Nestle is already the largest water bottler in Michigan. Right now, the company pumps 250 gallons per minute from its existing well near Evart, Michigan.
Many people cited specific concerns about depleting water resources near Nestle’s existing well near Evart, Michigan. Others worried the first-of-its-kind permit could open the door to other bottling companies who want to pump more than 200,000 gallons a day.
Detroit resident Nicole Hill seemed to sum up the underlying feeling in the room.
“Nestle is so greedy!” Hill said.
Hill and a dozen others said it is “outrageous” that Nestle is able to pump such a large volume of water on one side of the state, while people in Detroit and Flint pay some of the highest water rates in the country.
Ludington resident Karen Opperman said the state should collect more than the annual $200 dollar fee the permit would cost Nestle.
“For the citizens of Michigan and frankly as a former public school teacher I’m pretty cheesed off we’re not getting anything out of this deal,” Opperman said.
A handful of people spoke up for Nestle, but the crowd was arguably even tougher on Michigan’s Department of Environmental Quality.
“Ef the DEQ,” Flint resident Tony Palladino Jr. told the MDEQ panel, giving them the bird as he approached the microphone.
A number of people brought up MDEQ’s role in the Flint water crisis, noting criminal charges against five current or former employees at the agency.

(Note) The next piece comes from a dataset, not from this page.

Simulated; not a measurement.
{"formula": "Sr2Ag(AsO4)2", "space_group": "C2/m", "property": "magnetic ground state among collinear orders", "method": {"name": "r²SCAN", "program": "dft", "known_error": "On insulators without a U in our tests, it told rightly whether a magnet has a net moment or is an antiferromagnet in 124 of 135, missed measured ordered moments by 0.4 μB on average, and gave an order to 9 of 22 that really have none. Its competing phases and elements may have used one too. Put on one zero, their energies agreed within 0.13 meV per atom in nine of ten, but about one magnetic run in fifty ended in another state."}, "notes": ["The moments are spins alone, and a site's is that within a sphere whose radius is about 0.4 of its atom's shortest bond.", "A label such as O3 counts that element's sites, in the structure's order."], "caution": "Some of these results are doubtful; see the notes after them.", "values": {"magnetic_order": "antiferromagnetic", "kind_of_order_is_decided_in_this_method": true, "net_moment_μB_per_formula_unit": 0.0, "site_moments_μB": {"Ag": [0.45, -0.45], "O3": [0.09, -0.09]}, "list_of_orders": [{"order": "the ground state's order (spins opposed in all of the Ag–Ag pairs at 5.41 Å, half at 6.61 Å and all at 6.70 Å)", "energy_meV_per_magnetic_atom": -36}, {"order": "spins opposed in all of the Ag–Ag pairs at 5.41 Å, half at 6.61 Å and none at 6.70 Å", "energy_meV_per_magnetic_atom": -36}, {"order": "spins opposed in none of the Ag–Ag pairs at 5.41 Å, all at 6.61 Å and all at 6.70 Å", "energy_meV_per_magnetic_atom": -2.3}, {"order": "spins opposed in none of the Ag–Ag pairs at 5.41 Å, all at 6.61 Å and none at 6.70 Å", "energy_meV_per_magnetic_atom": -2.2}, {"order": "parallel spins", "energy_meV_per_magnetic_atom": 0}]}, "structure": {"cell": {"a": 12.043, "b": 5.409, "c": 6.699, "beta": 108.06}, "sites": [["Ag", "2a", 0, 0, 0], ["Sr", "4i", 0.3319, 0, 0.2792], ["As", "4i", 0.3494, 0, 0.7798], ["O", "4i", 0.216, 0, 0.6024], ["O", "4i", 0.4536, 0, 0.6644], ["O", "8j", 0.142, 0.2522, 0.0565]], "relaxed_in": "r²SCAN", "starting_structure": "a calculated one, made by putting other elements into a structure from the Materials Project or the Crystallography Open Database and relaxing it with the learned potential PET-OMat"}, "ground_state": {"method": "r²SCAN", "program": "dft", "energy_above_hull_meV_per_atom": 21}, "notes_on_the_results": {"notes": ["By their coarse meshes of k-points, the list's energies can be several meV off.", "Spins are opposed in all of the Ag–Ag pairs at 5.41 Å and in half at 6.60 Å. The spins form alternating (1 1 −1) layers, 4.2 Å apart.", "This is the lowest state found from seven collinear starts. The list's distances and energies, per Ag, are from rougher runs with fewer k-points, on the structure relaxed from parallel spins. With the two compared states relaxed and with the full k-points, this state lies 37 meV per Ag below parallel spins. The list leaves out further states, from 0.0 up.", "Without a U, the gap in r²SCAN of a compound with moments on an open d shell can be several times too narrow."]}}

But it wasn’t only the busload full of Flint residents who gave MDEQ grief.
One woman suggested the agency put out Nestle propaganda because charts MDEQ made available compared Nestle to other, much larger water users – farms, a steel company, paper companies and power companies. She ended her comments by ripping up the paper flyer and encouraging others to do the same.
“We want to know: where’s the director? When we come to these hearings we want to speak to the leadership. Why is she not here?” Sylvia Orduno, with the Michigan Welfare Rights Organization, demanded.
“We need the DEQ to step up and do its job and when I’m talking to people out in the hallway they’re telling me ‘well this isn’t our responsibility, you’ve got to go to your elected officials.’ No, you have been entrusted with this responsibility from the federal government and you need to do your job,” Orduno said.
At that point the crowd got to its feet, shouting “Do your job! Do your job!”
“Okay, thank you, people. We hear you. We hear you. We hear you,” said MDEQ’s Phil Roycraft, who works at the Cadillac office.
MDEQ says it cannot consider public support for or opposition to a permit when making a decision. The agency has received more than 50,000 comments on the proposed permit so far.
An MDEQ spokeswoman said the agency can only evaluate if the water is safe to drink and that there are “no adverse impacts to the watershed." A video presentation loop before the hearing informed residents MDEQ would evaluate "environmental, hydrological, and hydrogeological conditions" and was interested in gathering information about those issues.
The agency will accept public comment through April 21st.